A few ticks later and with tissues in his nostrils, Goldberg was back out on the hardwood and played the rest of the contest, later knocking down two clutch free throws with three seconds left to put the game out of reach. Emerson won 71-67.

“When anybody ever asks me about the legend of Jon Goldberg, I tell them about that game,” teammate Eli Kell-Abrams ‘15 said. 

Fast forward to the 2015-16 season. Goldberg, now 25, is in his second year as graduate assistant coach for women’s basketball at the Division I University of Tennessee at Chattanooga, while getting his master’s degree in health and human performance. He said his duties include everything from working with individual players during practice, to ordering busses and booking hotels, to sweeping the court and doing laundry. 

“I will do anything to help the team win,” Goldberg said. “I will never be too big for anything.” 

Goldberg said he has always had a passion for coaching, and decided before his senior year, after his season leading an AAU team was over, that he would pursue it. 

“It was our last game and I was just reviewing everything in my head like ‘we should’ve done this more or we should’ve done that better,’” Goldberg said. “And was just like, ‘This is what I love. Why not just do this?’”      

Originally from Stowe, Vermont, Goldberg began college at St. Lawrence University in Canton, New York pursuing a degree in economics and playing basketball. After two years he said he realized the career field wasn’t for him.

· · · · · · ·

> **TASK OBJECTIVE**: According to the article about Jon Goldberg, what degree was he pursuing when he began college at St. Lawrence University?

> **DATA SEGMENT**:
· · · · · · ·

{"compound": "RhSi(111) covered by Na(110)", "method": "ML-r2SCAN+rVV10", "remark": "this method failed a lab check", "work per unit area to separate the interface into two free surfaces [J/m²]": 1.75}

· · · · · · ·

> **REPLY TO THE TASK**: A degree in economics.